Analysis Time & Volume – One of the coolest parts of IR is the analysis of forensic data. Analysis, while rooted in science, is still a bit of an art form; however, this does not mean that it still can’t be measured. There are many steps and tasks that can be automated to drive down Cycle Time and once again, without understanding where you are starting from, you can’t measure your improvement. Additionally, some key data you may notice when you track this is an uptick in Cycle Time during an incident. This may lead you to seek out more resources if your organizations appetite dictates a faster response. I’ll also add that given the resource intensive nature of performing analysis, buying beefier hardware for your analysts will almost certainly guarantee a decrease in Analysis Time. Other areas you may notice CT decreases would be in automating parts of the analysis program. Also, as a tidbit of wisdom, one of the most brilliant analysts I’ve known has told me, “It takes a lot more time to prove a negative than to prove a positive.” – keep that in mind, and do not leverage this metric to put pressure on your analysts performing the work- they want to know the answer just as quickly as leadership does!


When considering the above measurements in aggregate, one method I’ve seen that displaying them visually is in the concept of the timeline. While I’m not a huge fan of this method, it is useful for a one off look at where you started and where you currently are.


Detection – Detection is probably one of the most critical pieces to measure in the organization because unlike the previously mentioned steps in IR, detection usually involves very expensive tools that can quickly drain a budget. For example, if you had a chart like the below, what could you learn from it? You may want to understand why Tripwire isn’t performing like you thought, as well as perhaps taking a look at MIR- how much are you spending on those products per year? Are we using our tools? Are we tuning all of our tools properly? Do we need more training? Should those dollars be better spent elsewhere? Why is IDS so successful? Can the tools handle the indicators our Intel teams are gathering? Etc…

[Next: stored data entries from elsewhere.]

{"compound": "Ga₁₅MnY₁₆O₄₈", "space_group": "Pm, No. 6", "method": "ML-DFT-r2SCAN", "me* [m₀]": 13.6}
{"compound": "amorphous Al41Mg32Hf27 oxide", "method": "ML-r2SCAN+rVV10", "remark": "a learned potential made the glass", "elastic modulus [GPa]": 142}
{"compound": "AlAg₄Ti", "space_group": "C2/m, No. 12", "method": "ML-DFT-r2SCAN", "formation energy from the elements [eV/atom]": -0.05}
{"compound": "NiY2O4", "space_group": "Imma", "system": "(001) surface, from the bulk band edges", "method": "ML-DFT-HSE06", "ionisation energy [eV]": 6.69}
{"compound": "Rh₃Zr₂In", "space_group": "P4/nmm, No. 129", "method": "ML-DFT-r2SCAN", "shear modulus G [GPa]": 40.1}
{"compound": "Bi₂SrO₄", "space_group": "C2/m, No. 12", "system": "antisite Bi on the Sr sublattice (Bi(Sr)), under the most favorable growth conditions for the defect", "method": "ML-r2SCAN+rVV10 with HSE06 band edges", "remark": "further charges may be stable", "defect formation energy E^f for a mid-gap Fermi level [eV]": -0.42}
{"compound": "Ge₂Pb₃Si₃O₁₁", "space_group": "P6̄, No. 174", "system": "temperature: 300", "method": "ML-DFT-r2SCAN", "κL (avg., isotopically pure, 300 K, r2SCAN-BTE) [W m-1 K-1]": 1.03}
{"compound": "SrHf0.5Sn0.5O3/Ba0.5Pb0.5SnO3 on NdScO3(001)", "method": "an ML model of a dielectric-dependent hybrid+SOC", "remark": "this method failed a lab check", "conduction-band edge of the second layer above that of the first layer [eV]": -3.02}
{"compound": "Ce(001) coating on BaO-terminated BaZrO₃(001) (cubic perovskite structure)", "method": "ML-r2SCAN+rVV10 with HSE06 band edges", "n-type Schottky barrier height [eV]": 0.41}
{"compound": "amorphous Bi54Ni32Ti14 oxide", "method": "ML-r2SCAN+rVV10", "remark": "a learned potential made the glass", "formation energy [eV/atom]": -1.68}
{"compound": "single-layer arsenene on a Ca₂N electrode", "method": "ML-r2SCAN+rVV10 with HSE06 band edges", "remark": "this method failed a lab check", "n-type Schottky barrier height [eV]": 0.56}
{"compound": "amorphous P46Ga21Se33", "method": "ML-DFT-r2SCAN", "remark": "a learned potential made the glass", "DC dielectric constant": 12.1}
According to ML-r2SCAN, a dilute Si solute in Mn [I-43m] has a ΔH_sol (elemental solute reference) of -1.0 eV. According to an ML model of a dielectric-dependent hybrid + SOC, the junction between β-Al0.5In0.25Ga1.25O3 and β-Al0.5In0.5GaO3 grown on β-Al1.25In0.5Ga0.25O3(010) (remark: this method failed a lab check) has a valence band step from β-Al0.5In0.5GaO3 to β-Al0.5In0.25Ga1.25O3 of -0.1 eV. According to ML-r2SCAN+rVV10, melt-quenched amorphous Sb-Te-Sc-Se (40 at.% Te, 6 at.% Sc and 6 at.% Se, balance Sb) (remark: a learned potential made the glass) has a formation energy per atom of -0.1 eV per atom. According to ML-r2SCAN+U, Ti7Cu8GeO16 [C2/m] has a bulk modulus of 134 GPa.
Learned estimates of DFT results.

ML-DD-RSH-CAM predicts that Be on the Al site (BeAl) in ordered Al2SiTe0.125Se0.875 [No. 82] (remark: further charges may be stable) has a (0/-) level relative to the valence band maximum of 0.62 eV.

an ML model of the study of adsorption in HSE06+D4 (starting from r2SCAN's structures) predicts that the (1 0 0) Ti4CN2 surface [No. 139] has a ΔE_ads of H (HSE06-D4) of -0.95 eV.

ML-HSE06 predicts that Ba4SnIr2O12 [No. 166] has an electronic dielectric constant of 5.41.

ML-HSE06 with spin–orbit coupling predicts that In0.5Ga0.5As0.5Sb0.5/In0.3125Al0.6875As0.8125Sb0.1875, pseudomorphic on GaSb(001) (remark: this method failed a lab check) has a CBM of In0.3125Al0.6875As0.8125Sb0.1875 relative to In0.5Ga0.5As0.5Sb0.5 of 0.47 eV.

ML-r2SCAN+U gives SrLaMo2O8 [I-4] (remark: without LO-TO splitting) a maximum zone-center phonon frequency (no LO-TO splitting) of 864 cm-1.

ML-r2SCAN predicts that Y3Zn4Ge4 [Immm] has a formation energy of -0.59 eV per atom.

ML-r2SCAN gives amorphous Ta0.5Si0.28Y0.14Mg0.08O2.1 (remark: a learned potential made the glass) an estimated band gap including tail states of 3.86 eV.

ML-HSE06 gives the (1 0 0) ZnInBO4 surface [No. 63] (from the bulk band edges) an IP of 7.40 eV.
According to ML-r2SCAN meta-GGA, Ti4RhN in #15 has a R(550 nm) of 51.4 %.
At the ML-r2SCAN meta-GGA level, SrZnAsCl in #129 shows a largest ωLO among the polar modes of 263 cm^-1.
According to ML-r2SCAN meta-GGA, LiB18N18 in P2/m has a net spin moment of 0.000 μ_B/atom.
According to ML-r²SCAN+U and HSE06, Na2Nb4O11 in Cc has an IR intensity of the most intense mode of 3261 km/mol.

False Positive Rate for Detection – In Incident Response, we do a lot of what I call, “turning over rocks,” looking for anomalies in the environment and these hits are driven from our detection tools. What is important to know is how good our tools are at finding things and that they aren’t simply creating unnecessary work for us. Looking at the chart below you can begin asking a lot of questions, especially when coupled with the previous chart. Perhaps AV isn’t a great detection source, perhaps MIR needs better written IOC’s, and perhaps we need to invest more into IDS and/or learn from the successes there. There is a great post on Precision by @chrissanders88 at that goes into more detail around False/True Positives and False/True Negatives, which is definitely worth a read.


In conclusion, Incident Response metrics are imperative to the success of any security (or IT) organization and the above are just a handful of useful ways to leverage them. Metrics allow leadership to make decisions based on data and facts, and allow for the removal of emotion and anecdotes from critical decision making processes. By implementing an IR program built around the metrics mentioned above, the IR leader will be able to show the maturation of the organization and processes, pinpoint areas of focus for process improvement and identify gaps in prevention, detection and operational capabilities. Without building a metrics program and basing decisions on it, you delay improving upon your capabilities and open up the possibilities to misdirect spending and ultimately, when dealing with APT, these decisions can lead to substantial impact.